Niche enthusiasts aside, the average pickup truck owner — like other vehicle owners — is watching his or her budget closely.

This frugality may change how tire dealers will have to approach customers at the sales counter, says Hankook’s Bainbridge.

“I think the LT tire sale will take a little longer to close than it has over the last couple of years. I think the customer is going to be more concerned about making impulse decisions.

“They want to be sold more; they’ll want more choices. In the past, the consumer might have come in and said, ‘This tire looks good. How much is it?’ Dealers will find that more consumers are going to want to compare” products — not just price, but also features and benefits.

“The dealer is going to have to make more recommendations. You’re going to need more salesmanship to sell just as many tires as before. The whole process is going to slow down.”

“Truck owners are probably more difficult to qualify” than other vehicle owners, says Pirelli’s Koehler. “They have many more choices — highway all-season, street sport, all-terrain, strictly off-road, etc. — especially for trucks that have more mass and increased ride height and are sensitive to changes in driving characteristics.”

“There will always be a truck-buying public,” says Yokohama’s Abram. “You will have to dig in and find out what they want. You will have to be the best at providing service or you will have to create a value proposition that will get them in the door.”

Dealers agree. Long-term, Holt believes consumers will not abandon the LT tire segment, especially those who use their trucks for work. “If it’s a work vehicle, it needs the proper application. The segment has taken a dip because of the economy, but I don’t think this is a permanent wane. There will always be a need for LT tires.”

Vazquez shares his outlook. “When gas prices were really up (last summer), people were parking their trucks. They weren’t driving, and if people aren’t driving, there’s no work for us. But I’m still stocking” LT-metric tires.

If the economy bounces back later in 2009 or early 2010, “people will start driving and people will start buying. I truly believe it’s going to pick up. I see people getting on the roads and putting miles on their trucks.”    ■

Eco-friendly LT tires? It could happen if customers see the value

“Green” is the new buzzword in passenger and performance tires. Manufacturers are scrambling to make products more eco-friendly by reducing their rolling resistance and using environmentally friendly components. Will the “green movement” ever spill over to LT-metric tires? We posed the question to several tire company executives. Here’s what they had to say:

Travis Roffler, director of marketing, Continental Tire North America Inc.: “What are you willing to sacrifice? If I can make you a tire that can save you one mile a gallon but sacrifices one car length in braking, is that worth it? There’s always compromise.”

Bill Bainbridge, brand communications manager, Hankook Tire America Corp.: “I think the consumer wants to feel confident he’s making a decision with some environmental concern in mind. Having said that, I don’t know if customers are willing to pay for it.”

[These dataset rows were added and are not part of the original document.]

O -3.047 4.41 17.024
O 0 4.41 17.024
Zn -7.618 3.202 17.394
Zn -1.524 3.202 17.394
S -10.665 0.647 18.176
S -4.571 0.647 18.176
Ba -7.618 6.297 18.502
Ba -1.524 6.297 18.502
Ba -10.665 3.675 19.305
Ba -4.571 3.675 19.305
S -7.618 2.611 19.631
S -1.524 2.611 19.631
Zn -4.607 0.004 20.439
O -0.047 5.466 20.525
Zn -10.698 6.689 20.473
O -3.106 5.5 20.839
O -6.139 5.58 20.809
O -9.148 5.533 20.889
Zn -1.518 4.351 21.18
Zn -7.602 4.349 21.252
S -10.536 1.8 21.915
Ba -1.563 0.808 21.954
S -4.673 1.724 22.069
Ba -7.635 0.766 22.322
Ba -10.488 4.53 23.118
Ba -4.548 4.73 23.21
O -12.064 6.338 23.259
S -1.676 3.49 23.395
S -7.521 3.923 23.602
Zn -10.983 0.957 24.041
Zn -4.446 1.01 24.201
Zn -1.114 5.467 24.27
O -2.51 0.145 24.352
O -5.921 6.515 24.845
O -9.661 6.46 24.866
Zn -7.781 5.874 25.147
O -12.129 1.224 25.728
Ga -1.991 1.11 25.902
O -0.113 4.662 25.927
O -3.973 1.461 26.014
O -3.942 4.457 25.952
Ga -2.107 4.458 26.265
In -10.836 6.226 26.739
In -4.92 6.247 26.823
In -11.44 2.863 26.924
O -7.701 2.84 27.011
O -1.769 2.752 26.968
In -5.226 2.883 26.989
O -2.046 6.236 26.976
O -8.133 6.15 27.08
O -10.062 1.288 27.724
O -10.089 4.396 27.687
Ga -8.026 1.188 27.813
O -6.003 4.649 27.839
O -6.016 1.07 27.864
Ga -8.036 4.451 27.859
O -12.09 6.216 28.723
O -3.922 2.862 28.802
O -3.888 6.213 28.827
Ga -1.894 6.22 28.84
Ga -1.981 2.82 28.875
O 0 2.844 28.906
In -11.03 1.159 29.712
O -8.073 1.162 29.745
In -4.977 1.153 29.742
O -1.935 1.156 29.749
In -11.059 4.535 29.708
O -1.928 4.533 29.724
In -4.968 4.557 29.739
O -8.072 4.512 29.758
O -10.008 2.848 30.668
Ga -8.031 2.834 30.683
O -6.053 2.851 30.659
O -10.004 6.191 30.664
Ga -8.026 6.2 30.676
O -6.064 6.202 30.691
O -12.136 1.152 31.633
O -3.912 1.182 31.635
Ga -1.93 1.166 31.62
O -12.136 4.508 31.633
O -3.912 4.539 31.635
Ga -1.93 4.523 31.62
In -11.072 2.845 32.577
O -8.024 2.845 32.6
In -4.977 2.846 32.578
O -1.928 2.845 32.555
In -11.072 6.202 32.577
O -8.024 6.201 32.6
In -4.977 6.202 32.578
O -1.928 6.201 32.555
O -10.007 1.182 33.521
Ga -8.025 1.166 33.535
O -6.043 1.153 33.521
O -10.007 4.538 33.521
Ga -8.025 4.522 33.535
O -6.043 4.51 33.521
O -12.136 2.83 34.481
Ga -1.93 2.845 34.468
O -3.912 2.861 34.483
O -12.136 6.187 34.481
Relaxed structures from a DFT study of interstitial Cl in Zn2SnO4 (P4122)

They can include metastable forms and reference structures, such as a clean host or a free molecule. Learned potentials proposed many of the starting structures, and made any amorphous part.

A periodic cell (ClO160Sn40Zn80, charge +3), relaxed in r2SCAN:
281
Lattice="6.133 12.266 -8.6148 6.133 12.266 8.6148 12.266 -6.133 -8.6148" pbc="T T T"
O 18.361 7.727 -15.162
Zn 17.028 6.149 -15.086
O 16.83 3.274 -13.04
O 16.83 6.097 -12.99
O 16.816 9.338 -13.002
Sn 15.318 4.742 -12.947
O 13.816 6.091 -12.867
Zn 18.373 10.885 -12.883
O 13.836 9.347 -12.835
O 19.976 9.333 -12.807
Zn 16.825 7.702 -11.839
Zn 13.606 0.027 -10.877
O 15.21 4.535 -10.867
O 15.188 10.689 -10.85
Sn 13.697 3.09 -10.791
O 12.327 4.576 -10.833
Zn 13.635 6.152 -10.777
Sn 13.694 9.209 -10.765
O 12.327 10.724 -10.811
O 18.44 10.682 -10.803
O 12.352 1.567 -10.72
O 12.32 7.713 -10.712
O 15.183 7.705 -10.689
O 18.441 7.667 -10.709
Sn 19.802 9.173 -10.741
Zn 19.722 12.266 -10.727
O 18.446 13.846 -10.709
O 21.315 13.845 -10.677
O 15.237 1.564 -10.648
Zn 10.713 4.583 -9.691
Zn 16.837 4.584 -9.711
Zn 10.712 10.716 -9.705
Zn 16.817 10.7 -9.678
O 13.827 2.964 -8.706
O 13.834 6.189 -8.685
O 7.715 9.06 -8.693
O 13.847 9.053 -8.698
O 7.625 12.29 -8.67
O 13.863 12.306 -8.665
O 19.951 12.346 -8.662
O 19.979 15.199 -8.694
Zn 12.208 -4.748 -8.636
O 10.723 0.046 -8.565
O 13.914 0.025 -8.648
Zn 12.258 1.351 -8.638
Sn 15.255 1.518 -8.578
O 10.712 6.201 -8.563
O 16.821 6.156 -8.558
Zn 12.274 7.518 -8.617
Zn 18.393 7.48 -8.61
Sn 9.22 7.58 -8.617
Sn 15.335 7.558 -8.623
O 16.84 12.324 -8.558
O 10.716 12.409 -8.563
Zn 12.352 13.59 -8.592
Sn 15.35 13.7 -8.615
Zn 18.391 13.672 -8.612
Sn 21.463 13.703 -8.619
O 10.716 2.916 -8.546
O 16.82 9.042 -8.538
O 10.69 9.094 -8.533
O 16.812 15.206 -8.533
Zn 7.741 4.579 -7.561
Zn 19.905 10.709 -7.601
Zn 13.822 4.618 -7.524
Zn 7.676 10.659 -7.517
Zn 13.845 10.682 -7.531
Zn 19.943 16.846 -7.548
Zn 13.781 -1.537 -7.393
O 9.353 7.731 -6.551
O 15.475 7.69 -6.551
O 9.357 13.902 -6.568
O 9.338 -4.557 -6.545
Sn 10.813 -3.067 -6.455
O 15.528 1.484 -6.547
O 9.373 1.568 -6.55
O 12.247 1.554 -6.544
Sn 10.865 3.062 -6.479
Zn 10.902 6.141 -6.466
Zn 17.015 6.12 -6.462
O 6.064 7.709 -6.5
O 12.215 7.709 -6.524
O 18.33 7.675 -6.525
Sn 4.696 9.221 -6.493
Sn 10.846 9.21 -6.465
Sn 16.964 9.184 -6.469
Zn 17.03 12.267 -6.465
O 12.215 13.847 -6.522
O 21.629 13.835 -6.541
O 15.466 13.851 -6.547
O 18.315 13.853 -6.533
Sn 16.947 15.351 -6.463
Zn 17.03 18.41 -6.453
O 9.333 -1.578 -6.375
O 12.18 -1.559 -6.364
Zn 10.871 0.011 -6.448
O 9.365 4.545 -6.391
O 15.48 4.504 -6.388
O 12.22 4.571 -6.408
O 6.068 10.715 -6.41
O 9.346 10.72 -6.392
O 12.213 10.716 -6.415
O 15.479 10.678 -6.381
O 18.335 10.685 -6.42
Zn 10.906 12.257 -6.443
O 15.446 16.828 -6.372
O 18.334 16.838 -6.401
O 21.596 16.83 -6.392
O 12.177 16.863 -6.321
Sn 10.869 15.302 -6.205
Zn 19.939 13.88 -5.45
Zn 7.717 1.542 -5.402
Zn 7.709 7.69 -5.409
Zn 13.831 7.687 -5.393
Zn 7.659 13.839 -5.357
Zn 13.867 13.822 -5.36
Zn 19.949 19.977 -5.384
Zn 13.803 1.541 -5.343
Zn 6.241 4.704 -4.455
O 10.693 -0.057 -4.357
O 10.719 3.197 -4.408
O 16.83 3.183 -4.387
O 4.524 3.259 -4.435
O 10.721 6.078 -4.371
O 16.848 6.06 -4.365
O 16.822 9.334 -4.394
O 10.684 9.352 -4.398
O 10.691 12.225 -4.366
O 16.816 12.21 -4.365
O 19.892 12.237 -4.38
O 16.819 15.479 -4.39
O 16.824 18.351 -4.364
Zn 6.134 -1.368 -4.306
Sn 9.193 -1.432 -4.304
Sn 9.242 4.688 -4.323
Sn 15.342 4.693 -4.304
Zn 12.285 4.753 -4.314
O 7.738 6.071 -4.298
O 13.85 6.067 -4.266
O 19.941 9.308 -4.269
Sn 9.195 10.837 -4.316
Sn 15.322 10.827 -4.318
Zn 6.128 10.916 -4.317
Zn 12.262 10.89 -4.297
Zn 18.347 10.875 -4.32
O 7.696 12.211 -4.261
O 13.825 12.206 -4.256
Sn 15.33 16.972 -4.302
Zn 18.385 17.037 -4.312
O 7.699 -0.051 -4.248
O 13.815 -0.062 -4.215
O 7.746 3.186 -4.241
O 13.863 3.192 -4.229
O 4.533 6.079 -4.242
O 7.704 9.333 -4.235
O 13.839 9.336 -4.231
O 10.689 15.463 -4.215
O 13.834 15.474 -4.21
O 19.999 15.474 -4.231
Sn 9.18 16.974 -4.184
Zn 12.291 17.045 -4.194
O 10.697 18.334 -4.216
O 13.838 18.357 -4.231
Zn 10.727 7.698 -3.25
Zn 4.572 7.894 -3.273
Zn 4.598 1.598 -3.249
Zn 10.712 1.563 -3.239
Zn 16.843 7.691 -3.239
Zn 16.841 13.831 -3.247
Zn 16.85 19.967 -3.238
Zn 10.711 13.759 -3.127
Zn 10.715 19.998 -3.148
O 2.823 4.704 -2.468
O 6.312 4.615 -2.327
Zn 4.658 5.484 -2.312
Zn 7.521 0.011 -2.163
Sn 7.594 3.064 -2.16
Sn 13.7 3.068 -2.152
O 9.095 4.544 -2.248
O 12.336 4.571 -2.219
O 15.197 4.551 -2.243
Zn 7.64 6.141 -2.184
Zn 13.647 6.138 -2.162
Sn 7.573 9.187 -2.176
Sn 13.699 9.197 -2.16
Sn 19.852 9.222 -2.192
O 6.181 10.664 -2.214
O 9.054 10.681 -2.248
O 12.327 10.701 -2.211
O 15.195 10.686 -2.246
O 18.463 10.7 -2.208
O 9.028 16.807 -2.154
O 12.357 16.834 -2.152
O 15.204 16.822 -2.233
O 6.181 1.603 -2.061
O 9.063 1.573 -2.07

Joe Mazur, brand category manager, BFGoodrich light truck tires, Michelin North America Inc.: “Pickup owners may not be buying Toyota Priuses, but I think the eco-friendly concept does resonate with them.“

Jeff Koehler, marketing manager, Pirelli Tire North America Inc.: “Trucks are known for getting poor gas mileage. If you tell someone you can make a tire that will give them x amount of dollars more per tank, they’re going to buy it as long as you don’t give up braking and traction.”

Bob Abram, product planning manager, Yokohama Tire Corp.: “I think the pressure will be there to develop (eco-friendly) compounding and apply it to LT tires. If anyone can benefit from better fuel economy, these huge trucks will benefit.

“We have an eye on... trying to apply (environmentally friendly technology) to more mainstream products,” said Abram.